> [WHAT NEEDS TO BE DONE] According to the issue report on tar entry names, what structure does the supplied patch use to allow encodings other than 8BIT?

> [READING TEXT]
=======

Support for de/encoding of tar entry names other than plain 8BIT conversion.
----------------------------------------------------------------------------
Key: COMPRESS-183
URL: https://issues.apache.org/jira/browse/COMPRESS-183
Project: Commons Compress
Issue Type: Improvement
Components: Archivers
Affects Versions: 1.3
Reporter: Joao Schim
Fix For: 1.4
Attachments: patch-tar-name-encoding.diff
The names of tar entries are currently encoded/decoded by means of plain 8bit
conversions of byte to char and vice-versa. This prohibits the use of encodings
like UTF8 in the file names. Whether the use of UTF8 (or any other non ASCII)
in file names is sensible is a chapter of its own. However tar archives that
contain files which names have been encoded with UTF8 do float around. These
files currently can not be read correctly by commons-compress due to the
encoding being hardcoded to plain 8BIT only.
The supplied patch allows to use encodings other than 8BIT using a
TarArchiveCodec structure. It does not change the standard functionality, but
adds to it the possibility of using a different encoding.
A method was added to the TarUtilsTest junit test to test the added
functionality.

=======

> [EXTRACTED ENTRIES]
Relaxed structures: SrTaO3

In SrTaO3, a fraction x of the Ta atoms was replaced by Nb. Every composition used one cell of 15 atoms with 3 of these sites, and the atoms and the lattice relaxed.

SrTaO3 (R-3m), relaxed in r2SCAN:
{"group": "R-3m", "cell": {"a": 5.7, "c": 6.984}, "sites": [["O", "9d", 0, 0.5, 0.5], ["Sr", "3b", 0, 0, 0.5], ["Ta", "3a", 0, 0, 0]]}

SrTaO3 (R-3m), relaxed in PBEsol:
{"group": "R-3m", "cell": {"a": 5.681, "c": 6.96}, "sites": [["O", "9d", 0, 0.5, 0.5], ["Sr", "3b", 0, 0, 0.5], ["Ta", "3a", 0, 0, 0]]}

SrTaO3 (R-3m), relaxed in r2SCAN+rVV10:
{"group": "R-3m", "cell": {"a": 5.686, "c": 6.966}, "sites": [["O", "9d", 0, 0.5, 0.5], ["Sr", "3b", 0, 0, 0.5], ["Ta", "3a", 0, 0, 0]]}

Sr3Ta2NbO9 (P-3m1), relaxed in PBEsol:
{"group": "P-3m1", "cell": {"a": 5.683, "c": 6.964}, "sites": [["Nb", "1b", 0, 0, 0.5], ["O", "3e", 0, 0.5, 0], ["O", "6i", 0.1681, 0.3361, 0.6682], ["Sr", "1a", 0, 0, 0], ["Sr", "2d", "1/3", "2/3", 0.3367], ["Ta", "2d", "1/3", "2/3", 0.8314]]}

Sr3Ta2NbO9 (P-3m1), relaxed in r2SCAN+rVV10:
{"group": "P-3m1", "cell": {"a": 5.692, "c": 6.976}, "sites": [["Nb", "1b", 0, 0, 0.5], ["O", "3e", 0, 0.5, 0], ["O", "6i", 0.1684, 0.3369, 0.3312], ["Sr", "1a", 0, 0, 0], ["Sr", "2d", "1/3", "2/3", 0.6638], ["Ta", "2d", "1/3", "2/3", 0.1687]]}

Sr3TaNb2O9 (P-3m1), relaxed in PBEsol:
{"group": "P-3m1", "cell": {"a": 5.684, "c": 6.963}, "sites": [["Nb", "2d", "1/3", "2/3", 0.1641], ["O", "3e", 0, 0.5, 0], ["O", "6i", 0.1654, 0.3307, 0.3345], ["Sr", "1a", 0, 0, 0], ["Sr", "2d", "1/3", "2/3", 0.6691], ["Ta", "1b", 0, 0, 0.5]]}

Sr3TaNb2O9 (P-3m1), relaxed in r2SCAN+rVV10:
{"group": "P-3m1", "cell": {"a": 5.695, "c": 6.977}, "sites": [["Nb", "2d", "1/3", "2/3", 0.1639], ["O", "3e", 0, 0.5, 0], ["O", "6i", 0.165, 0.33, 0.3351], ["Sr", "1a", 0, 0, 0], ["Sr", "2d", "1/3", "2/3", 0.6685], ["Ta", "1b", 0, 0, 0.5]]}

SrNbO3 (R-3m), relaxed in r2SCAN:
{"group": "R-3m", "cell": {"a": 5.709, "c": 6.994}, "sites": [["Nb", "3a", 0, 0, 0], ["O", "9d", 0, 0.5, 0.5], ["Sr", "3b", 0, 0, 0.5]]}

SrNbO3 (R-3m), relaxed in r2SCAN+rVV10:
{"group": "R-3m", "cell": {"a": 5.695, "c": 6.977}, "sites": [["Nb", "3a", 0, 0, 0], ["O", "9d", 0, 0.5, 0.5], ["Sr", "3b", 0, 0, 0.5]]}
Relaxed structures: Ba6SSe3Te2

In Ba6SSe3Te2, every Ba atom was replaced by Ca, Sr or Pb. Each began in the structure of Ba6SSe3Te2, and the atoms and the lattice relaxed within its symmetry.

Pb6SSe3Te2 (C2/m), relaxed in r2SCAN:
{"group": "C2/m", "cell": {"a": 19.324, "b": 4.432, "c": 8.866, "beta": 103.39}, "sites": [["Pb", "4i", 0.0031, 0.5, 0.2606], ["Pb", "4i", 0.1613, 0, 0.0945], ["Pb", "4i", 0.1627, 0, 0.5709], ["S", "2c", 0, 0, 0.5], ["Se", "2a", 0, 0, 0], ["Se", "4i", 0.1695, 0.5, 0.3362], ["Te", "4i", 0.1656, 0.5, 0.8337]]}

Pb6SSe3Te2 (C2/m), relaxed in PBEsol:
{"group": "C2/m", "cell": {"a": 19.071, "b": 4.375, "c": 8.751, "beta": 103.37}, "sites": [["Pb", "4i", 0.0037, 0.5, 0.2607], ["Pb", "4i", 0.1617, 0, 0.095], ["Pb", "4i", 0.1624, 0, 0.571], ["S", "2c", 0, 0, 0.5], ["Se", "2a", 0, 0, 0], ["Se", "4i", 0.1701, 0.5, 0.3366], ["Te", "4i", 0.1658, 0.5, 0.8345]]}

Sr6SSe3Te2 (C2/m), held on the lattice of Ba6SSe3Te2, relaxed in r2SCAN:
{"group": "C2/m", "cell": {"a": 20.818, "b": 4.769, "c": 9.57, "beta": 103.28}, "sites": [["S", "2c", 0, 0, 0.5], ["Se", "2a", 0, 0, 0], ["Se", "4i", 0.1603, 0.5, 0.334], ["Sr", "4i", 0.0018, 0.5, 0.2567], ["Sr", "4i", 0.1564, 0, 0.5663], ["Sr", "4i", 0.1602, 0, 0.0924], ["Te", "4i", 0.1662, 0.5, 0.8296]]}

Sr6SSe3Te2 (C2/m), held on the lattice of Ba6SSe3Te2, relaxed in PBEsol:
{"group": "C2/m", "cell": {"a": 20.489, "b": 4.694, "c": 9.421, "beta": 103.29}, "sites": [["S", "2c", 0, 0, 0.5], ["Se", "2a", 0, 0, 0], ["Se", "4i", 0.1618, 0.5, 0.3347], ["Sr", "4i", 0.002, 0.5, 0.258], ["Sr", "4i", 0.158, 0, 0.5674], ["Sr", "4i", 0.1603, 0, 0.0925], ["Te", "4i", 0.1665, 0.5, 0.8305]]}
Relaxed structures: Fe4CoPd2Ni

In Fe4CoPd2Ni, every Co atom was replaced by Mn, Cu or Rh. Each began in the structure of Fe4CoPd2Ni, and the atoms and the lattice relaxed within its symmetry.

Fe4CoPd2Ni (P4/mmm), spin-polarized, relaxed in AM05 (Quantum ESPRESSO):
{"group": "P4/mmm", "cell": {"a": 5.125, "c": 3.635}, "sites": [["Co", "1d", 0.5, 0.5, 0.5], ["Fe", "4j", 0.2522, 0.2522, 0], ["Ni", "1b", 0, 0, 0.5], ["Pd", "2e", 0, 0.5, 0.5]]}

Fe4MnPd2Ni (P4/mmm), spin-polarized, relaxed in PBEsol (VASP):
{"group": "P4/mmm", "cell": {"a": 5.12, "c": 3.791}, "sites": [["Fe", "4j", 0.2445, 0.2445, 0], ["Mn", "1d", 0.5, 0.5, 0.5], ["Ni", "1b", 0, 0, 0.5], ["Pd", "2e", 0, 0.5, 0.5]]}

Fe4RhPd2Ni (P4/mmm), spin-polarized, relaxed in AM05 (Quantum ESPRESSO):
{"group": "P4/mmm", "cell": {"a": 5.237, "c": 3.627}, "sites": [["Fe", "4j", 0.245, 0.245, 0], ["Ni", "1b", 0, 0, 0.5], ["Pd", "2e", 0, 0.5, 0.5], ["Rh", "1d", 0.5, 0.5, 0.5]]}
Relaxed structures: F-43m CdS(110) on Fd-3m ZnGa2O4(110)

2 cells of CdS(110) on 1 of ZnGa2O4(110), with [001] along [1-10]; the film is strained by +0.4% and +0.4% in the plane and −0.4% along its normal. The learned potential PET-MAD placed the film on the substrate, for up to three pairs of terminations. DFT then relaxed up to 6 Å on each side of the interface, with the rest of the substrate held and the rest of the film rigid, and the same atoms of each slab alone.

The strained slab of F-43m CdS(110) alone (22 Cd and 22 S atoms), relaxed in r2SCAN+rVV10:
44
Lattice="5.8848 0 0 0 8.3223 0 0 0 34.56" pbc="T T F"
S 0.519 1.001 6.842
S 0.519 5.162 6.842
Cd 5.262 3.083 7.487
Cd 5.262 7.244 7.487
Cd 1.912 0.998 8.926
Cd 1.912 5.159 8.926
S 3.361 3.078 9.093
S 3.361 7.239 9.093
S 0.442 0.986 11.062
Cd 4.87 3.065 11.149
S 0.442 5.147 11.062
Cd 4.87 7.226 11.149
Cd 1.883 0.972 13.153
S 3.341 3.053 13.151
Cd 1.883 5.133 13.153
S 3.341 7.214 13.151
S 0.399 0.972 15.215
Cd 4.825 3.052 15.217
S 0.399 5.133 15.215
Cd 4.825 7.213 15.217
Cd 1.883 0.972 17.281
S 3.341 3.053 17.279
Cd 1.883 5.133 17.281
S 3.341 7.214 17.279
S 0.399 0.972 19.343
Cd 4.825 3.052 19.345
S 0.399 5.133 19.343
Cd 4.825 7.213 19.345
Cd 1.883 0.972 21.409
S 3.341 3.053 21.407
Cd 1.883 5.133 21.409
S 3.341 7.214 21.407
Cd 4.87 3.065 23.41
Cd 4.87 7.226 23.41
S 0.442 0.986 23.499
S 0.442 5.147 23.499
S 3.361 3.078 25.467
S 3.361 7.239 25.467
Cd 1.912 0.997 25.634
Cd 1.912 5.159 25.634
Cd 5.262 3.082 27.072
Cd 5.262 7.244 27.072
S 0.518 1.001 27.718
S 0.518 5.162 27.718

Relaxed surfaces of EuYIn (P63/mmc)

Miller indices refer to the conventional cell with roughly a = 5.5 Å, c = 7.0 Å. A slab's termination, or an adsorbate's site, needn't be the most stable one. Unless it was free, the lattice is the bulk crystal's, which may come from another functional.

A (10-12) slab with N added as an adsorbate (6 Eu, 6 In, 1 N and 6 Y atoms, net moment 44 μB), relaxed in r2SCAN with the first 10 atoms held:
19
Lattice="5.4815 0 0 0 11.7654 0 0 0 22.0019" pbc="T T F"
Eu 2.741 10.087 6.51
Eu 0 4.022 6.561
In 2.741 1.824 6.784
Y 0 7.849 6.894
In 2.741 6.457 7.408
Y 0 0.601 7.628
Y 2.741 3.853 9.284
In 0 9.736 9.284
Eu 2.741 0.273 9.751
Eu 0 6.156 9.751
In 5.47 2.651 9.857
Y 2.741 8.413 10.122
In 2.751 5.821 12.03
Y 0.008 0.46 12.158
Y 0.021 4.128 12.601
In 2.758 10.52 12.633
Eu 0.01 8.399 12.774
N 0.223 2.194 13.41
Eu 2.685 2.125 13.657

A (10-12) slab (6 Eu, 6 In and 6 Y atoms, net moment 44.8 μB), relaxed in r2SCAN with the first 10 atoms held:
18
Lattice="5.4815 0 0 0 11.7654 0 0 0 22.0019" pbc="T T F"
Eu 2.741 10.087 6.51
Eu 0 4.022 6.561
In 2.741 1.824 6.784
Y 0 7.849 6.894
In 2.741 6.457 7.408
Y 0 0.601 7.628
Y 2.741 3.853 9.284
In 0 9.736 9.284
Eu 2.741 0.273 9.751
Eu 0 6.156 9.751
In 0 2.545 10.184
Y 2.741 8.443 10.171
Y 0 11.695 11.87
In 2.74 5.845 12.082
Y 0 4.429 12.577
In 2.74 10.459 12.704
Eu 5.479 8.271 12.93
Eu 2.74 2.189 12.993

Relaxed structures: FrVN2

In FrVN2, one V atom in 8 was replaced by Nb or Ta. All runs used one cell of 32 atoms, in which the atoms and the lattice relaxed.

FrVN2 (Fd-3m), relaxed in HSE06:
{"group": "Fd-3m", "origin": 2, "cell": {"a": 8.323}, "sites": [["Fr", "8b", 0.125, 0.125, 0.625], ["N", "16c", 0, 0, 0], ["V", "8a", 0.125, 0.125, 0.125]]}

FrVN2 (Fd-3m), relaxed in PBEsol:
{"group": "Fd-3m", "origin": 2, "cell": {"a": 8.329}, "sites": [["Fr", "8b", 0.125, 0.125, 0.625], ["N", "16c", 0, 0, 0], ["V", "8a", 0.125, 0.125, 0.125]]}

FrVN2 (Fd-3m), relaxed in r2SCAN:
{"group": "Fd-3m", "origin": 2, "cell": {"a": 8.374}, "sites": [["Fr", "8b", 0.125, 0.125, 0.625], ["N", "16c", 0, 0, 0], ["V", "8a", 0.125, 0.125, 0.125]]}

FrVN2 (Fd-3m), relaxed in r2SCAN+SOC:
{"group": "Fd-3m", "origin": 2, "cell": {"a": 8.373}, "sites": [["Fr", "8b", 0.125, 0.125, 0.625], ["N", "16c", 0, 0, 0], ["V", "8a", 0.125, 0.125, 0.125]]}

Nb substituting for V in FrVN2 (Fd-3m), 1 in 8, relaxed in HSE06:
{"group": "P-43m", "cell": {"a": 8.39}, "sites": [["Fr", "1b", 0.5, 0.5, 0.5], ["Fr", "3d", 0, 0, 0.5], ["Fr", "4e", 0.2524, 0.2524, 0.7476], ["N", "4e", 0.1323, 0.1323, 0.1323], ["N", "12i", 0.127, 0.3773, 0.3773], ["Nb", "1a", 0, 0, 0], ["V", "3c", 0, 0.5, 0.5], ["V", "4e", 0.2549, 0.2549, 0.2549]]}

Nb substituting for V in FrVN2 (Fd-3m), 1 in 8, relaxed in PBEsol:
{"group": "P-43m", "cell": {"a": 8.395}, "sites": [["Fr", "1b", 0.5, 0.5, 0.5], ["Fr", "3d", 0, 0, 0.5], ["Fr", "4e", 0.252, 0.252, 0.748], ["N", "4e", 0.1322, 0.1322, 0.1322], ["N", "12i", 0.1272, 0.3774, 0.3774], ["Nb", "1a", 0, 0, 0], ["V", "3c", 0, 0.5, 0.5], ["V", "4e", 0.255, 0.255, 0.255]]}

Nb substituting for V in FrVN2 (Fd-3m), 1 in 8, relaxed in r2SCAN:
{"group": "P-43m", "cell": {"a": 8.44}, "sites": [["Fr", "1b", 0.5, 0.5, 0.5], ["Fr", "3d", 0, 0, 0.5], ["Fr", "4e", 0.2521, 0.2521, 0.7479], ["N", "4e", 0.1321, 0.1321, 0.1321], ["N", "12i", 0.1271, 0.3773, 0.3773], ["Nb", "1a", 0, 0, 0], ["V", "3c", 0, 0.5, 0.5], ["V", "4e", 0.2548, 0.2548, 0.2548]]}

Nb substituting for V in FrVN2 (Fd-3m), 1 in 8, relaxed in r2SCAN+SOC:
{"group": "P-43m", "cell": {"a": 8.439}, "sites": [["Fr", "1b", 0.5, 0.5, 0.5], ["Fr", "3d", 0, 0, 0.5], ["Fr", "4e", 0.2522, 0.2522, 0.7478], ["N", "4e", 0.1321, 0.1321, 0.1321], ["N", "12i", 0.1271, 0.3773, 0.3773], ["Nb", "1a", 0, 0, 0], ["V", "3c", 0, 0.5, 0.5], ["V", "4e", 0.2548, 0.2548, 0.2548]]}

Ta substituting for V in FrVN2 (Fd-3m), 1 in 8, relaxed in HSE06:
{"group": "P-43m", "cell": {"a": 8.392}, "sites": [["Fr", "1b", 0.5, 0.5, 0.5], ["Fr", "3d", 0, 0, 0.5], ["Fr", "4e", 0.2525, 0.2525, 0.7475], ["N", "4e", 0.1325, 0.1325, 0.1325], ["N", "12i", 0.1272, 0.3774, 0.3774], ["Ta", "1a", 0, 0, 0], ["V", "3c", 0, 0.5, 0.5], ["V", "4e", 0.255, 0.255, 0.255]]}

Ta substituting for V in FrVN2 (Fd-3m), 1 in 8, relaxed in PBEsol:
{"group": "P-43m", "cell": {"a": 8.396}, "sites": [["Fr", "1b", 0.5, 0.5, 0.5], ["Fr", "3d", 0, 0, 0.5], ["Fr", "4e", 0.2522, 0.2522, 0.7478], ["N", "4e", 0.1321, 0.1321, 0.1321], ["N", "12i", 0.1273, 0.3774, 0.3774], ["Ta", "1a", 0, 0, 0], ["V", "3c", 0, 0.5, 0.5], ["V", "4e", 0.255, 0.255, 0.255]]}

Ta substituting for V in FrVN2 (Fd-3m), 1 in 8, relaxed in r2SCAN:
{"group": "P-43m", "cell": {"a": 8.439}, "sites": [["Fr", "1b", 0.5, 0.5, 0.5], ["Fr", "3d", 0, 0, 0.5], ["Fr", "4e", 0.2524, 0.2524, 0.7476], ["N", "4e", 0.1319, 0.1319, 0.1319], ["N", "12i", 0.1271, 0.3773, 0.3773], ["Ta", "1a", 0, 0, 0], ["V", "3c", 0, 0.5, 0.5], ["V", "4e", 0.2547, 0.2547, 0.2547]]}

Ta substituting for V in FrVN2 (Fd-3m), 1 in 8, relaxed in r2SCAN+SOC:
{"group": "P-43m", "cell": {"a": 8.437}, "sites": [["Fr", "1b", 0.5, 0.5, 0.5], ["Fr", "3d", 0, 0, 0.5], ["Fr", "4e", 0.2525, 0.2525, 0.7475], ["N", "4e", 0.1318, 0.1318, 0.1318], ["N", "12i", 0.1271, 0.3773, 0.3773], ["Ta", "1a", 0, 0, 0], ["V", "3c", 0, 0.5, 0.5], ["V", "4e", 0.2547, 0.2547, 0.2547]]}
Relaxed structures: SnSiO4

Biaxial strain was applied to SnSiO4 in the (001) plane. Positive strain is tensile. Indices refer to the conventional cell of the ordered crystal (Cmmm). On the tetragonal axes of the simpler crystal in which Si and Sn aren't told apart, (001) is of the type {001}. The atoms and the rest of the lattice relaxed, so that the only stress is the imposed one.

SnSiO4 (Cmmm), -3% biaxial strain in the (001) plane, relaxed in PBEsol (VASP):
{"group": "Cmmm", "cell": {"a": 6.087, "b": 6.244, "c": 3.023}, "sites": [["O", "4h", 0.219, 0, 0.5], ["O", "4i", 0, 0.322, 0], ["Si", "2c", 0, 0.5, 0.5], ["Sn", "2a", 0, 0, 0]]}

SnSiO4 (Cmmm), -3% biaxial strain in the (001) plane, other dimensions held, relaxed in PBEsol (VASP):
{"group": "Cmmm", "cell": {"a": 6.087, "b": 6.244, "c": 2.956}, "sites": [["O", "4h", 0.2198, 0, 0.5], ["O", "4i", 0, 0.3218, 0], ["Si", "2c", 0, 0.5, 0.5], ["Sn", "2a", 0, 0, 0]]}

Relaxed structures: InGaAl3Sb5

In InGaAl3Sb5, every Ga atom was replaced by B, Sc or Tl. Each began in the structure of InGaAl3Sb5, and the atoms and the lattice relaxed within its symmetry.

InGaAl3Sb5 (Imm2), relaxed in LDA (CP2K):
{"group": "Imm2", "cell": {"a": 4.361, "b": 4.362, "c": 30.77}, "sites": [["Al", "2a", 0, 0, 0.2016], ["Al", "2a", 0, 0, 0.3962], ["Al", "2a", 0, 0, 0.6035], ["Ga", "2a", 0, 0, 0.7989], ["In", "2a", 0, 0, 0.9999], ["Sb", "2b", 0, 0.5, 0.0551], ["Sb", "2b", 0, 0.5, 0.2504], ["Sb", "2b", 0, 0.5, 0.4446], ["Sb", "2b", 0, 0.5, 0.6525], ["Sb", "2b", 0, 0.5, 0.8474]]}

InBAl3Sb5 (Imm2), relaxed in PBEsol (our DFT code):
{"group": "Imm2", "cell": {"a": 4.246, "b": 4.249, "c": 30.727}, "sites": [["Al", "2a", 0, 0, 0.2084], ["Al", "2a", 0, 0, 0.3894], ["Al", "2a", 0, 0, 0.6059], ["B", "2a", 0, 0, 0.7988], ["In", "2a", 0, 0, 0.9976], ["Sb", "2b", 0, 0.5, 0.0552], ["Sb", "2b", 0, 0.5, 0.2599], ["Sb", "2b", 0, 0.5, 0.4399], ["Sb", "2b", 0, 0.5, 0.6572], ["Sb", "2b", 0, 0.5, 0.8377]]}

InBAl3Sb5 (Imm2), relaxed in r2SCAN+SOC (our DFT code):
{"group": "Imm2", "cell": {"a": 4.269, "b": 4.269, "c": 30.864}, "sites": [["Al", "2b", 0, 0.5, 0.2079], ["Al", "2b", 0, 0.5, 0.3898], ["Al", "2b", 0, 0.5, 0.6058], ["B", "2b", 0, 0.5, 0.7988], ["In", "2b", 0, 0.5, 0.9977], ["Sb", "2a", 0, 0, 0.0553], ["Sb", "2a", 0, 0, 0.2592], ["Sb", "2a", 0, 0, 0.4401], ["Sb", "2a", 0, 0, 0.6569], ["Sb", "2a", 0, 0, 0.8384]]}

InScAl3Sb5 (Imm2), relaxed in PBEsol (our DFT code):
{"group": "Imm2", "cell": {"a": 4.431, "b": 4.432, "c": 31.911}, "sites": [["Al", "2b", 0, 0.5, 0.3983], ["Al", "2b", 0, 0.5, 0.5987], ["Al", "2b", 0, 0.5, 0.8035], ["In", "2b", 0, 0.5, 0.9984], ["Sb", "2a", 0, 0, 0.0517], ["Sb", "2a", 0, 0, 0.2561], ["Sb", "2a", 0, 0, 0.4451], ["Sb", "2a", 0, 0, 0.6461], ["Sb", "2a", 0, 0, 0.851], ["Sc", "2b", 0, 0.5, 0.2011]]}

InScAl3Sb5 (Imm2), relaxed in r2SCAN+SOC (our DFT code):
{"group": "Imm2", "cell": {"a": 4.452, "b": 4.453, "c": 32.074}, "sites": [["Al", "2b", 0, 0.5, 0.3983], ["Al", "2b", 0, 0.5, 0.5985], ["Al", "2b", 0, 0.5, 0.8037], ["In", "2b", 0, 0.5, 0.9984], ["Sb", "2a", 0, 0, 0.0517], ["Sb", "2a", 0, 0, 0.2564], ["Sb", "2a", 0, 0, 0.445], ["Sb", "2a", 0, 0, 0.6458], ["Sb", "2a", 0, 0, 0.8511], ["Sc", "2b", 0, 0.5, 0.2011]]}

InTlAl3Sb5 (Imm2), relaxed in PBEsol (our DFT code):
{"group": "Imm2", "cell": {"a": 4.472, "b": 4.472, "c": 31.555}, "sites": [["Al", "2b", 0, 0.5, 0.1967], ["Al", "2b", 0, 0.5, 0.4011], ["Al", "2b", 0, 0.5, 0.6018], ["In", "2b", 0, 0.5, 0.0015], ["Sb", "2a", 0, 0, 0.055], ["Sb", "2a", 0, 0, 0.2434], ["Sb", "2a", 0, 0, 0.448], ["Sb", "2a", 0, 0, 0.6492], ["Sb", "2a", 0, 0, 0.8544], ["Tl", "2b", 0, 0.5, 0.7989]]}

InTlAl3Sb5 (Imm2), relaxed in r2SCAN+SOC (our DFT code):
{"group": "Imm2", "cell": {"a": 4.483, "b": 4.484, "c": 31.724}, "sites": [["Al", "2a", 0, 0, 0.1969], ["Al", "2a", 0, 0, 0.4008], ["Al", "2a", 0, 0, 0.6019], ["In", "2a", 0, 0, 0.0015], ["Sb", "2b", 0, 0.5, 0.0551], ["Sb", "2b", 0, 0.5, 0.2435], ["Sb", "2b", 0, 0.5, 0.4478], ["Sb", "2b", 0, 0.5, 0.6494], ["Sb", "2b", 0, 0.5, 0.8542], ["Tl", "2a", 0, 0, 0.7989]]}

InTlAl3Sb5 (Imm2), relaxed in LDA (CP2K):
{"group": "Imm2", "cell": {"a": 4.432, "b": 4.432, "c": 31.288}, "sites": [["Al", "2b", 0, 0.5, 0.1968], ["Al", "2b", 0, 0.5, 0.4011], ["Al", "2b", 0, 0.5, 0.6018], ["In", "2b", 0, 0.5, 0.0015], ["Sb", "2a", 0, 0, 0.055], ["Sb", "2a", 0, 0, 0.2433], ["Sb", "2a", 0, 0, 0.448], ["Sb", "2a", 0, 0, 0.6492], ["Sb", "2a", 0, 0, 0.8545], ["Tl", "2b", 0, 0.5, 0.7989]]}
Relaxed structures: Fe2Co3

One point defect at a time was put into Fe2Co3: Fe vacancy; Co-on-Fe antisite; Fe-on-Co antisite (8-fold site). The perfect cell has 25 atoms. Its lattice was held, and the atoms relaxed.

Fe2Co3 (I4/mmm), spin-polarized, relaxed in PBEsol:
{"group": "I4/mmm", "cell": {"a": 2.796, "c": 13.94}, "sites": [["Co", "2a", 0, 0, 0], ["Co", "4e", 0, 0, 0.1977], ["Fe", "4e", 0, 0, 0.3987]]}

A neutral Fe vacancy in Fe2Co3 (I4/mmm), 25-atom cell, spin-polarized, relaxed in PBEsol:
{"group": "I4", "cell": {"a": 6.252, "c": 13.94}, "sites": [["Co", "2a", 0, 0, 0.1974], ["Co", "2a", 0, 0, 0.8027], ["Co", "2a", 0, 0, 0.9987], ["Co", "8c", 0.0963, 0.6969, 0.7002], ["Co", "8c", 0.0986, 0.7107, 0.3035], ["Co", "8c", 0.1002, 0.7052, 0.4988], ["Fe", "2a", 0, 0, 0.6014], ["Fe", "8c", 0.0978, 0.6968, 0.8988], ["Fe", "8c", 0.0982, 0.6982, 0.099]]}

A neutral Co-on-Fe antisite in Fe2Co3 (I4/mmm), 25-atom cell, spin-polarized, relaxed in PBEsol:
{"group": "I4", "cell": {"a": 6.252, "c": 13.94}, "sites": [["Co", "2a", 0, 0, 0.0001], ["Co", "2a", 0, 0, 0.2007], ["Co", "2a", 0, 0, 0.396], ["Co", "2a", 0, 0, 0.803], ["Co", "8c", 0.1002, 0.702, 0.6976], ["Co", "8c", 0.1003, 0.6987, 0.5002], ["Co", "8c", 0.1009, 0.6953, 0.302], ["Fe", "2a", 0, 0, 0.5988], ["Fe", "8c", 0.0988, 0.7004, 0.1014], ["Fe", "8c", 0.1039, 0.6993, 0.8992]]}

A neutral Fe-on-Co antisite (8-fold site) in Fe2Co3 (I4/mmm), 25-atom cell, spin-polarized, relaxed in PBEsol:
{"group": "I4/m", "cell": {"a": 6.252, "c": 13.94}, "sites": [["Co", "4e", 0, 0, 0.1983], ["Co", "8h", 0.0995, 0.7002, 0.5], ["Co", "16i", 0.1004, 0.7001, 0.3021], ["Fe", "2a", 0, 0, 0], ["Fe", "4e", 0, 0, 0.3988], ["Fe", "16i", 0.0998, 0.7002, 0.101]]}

=======

> [EXERCISE RESULT] A TarArchiveCodec structure.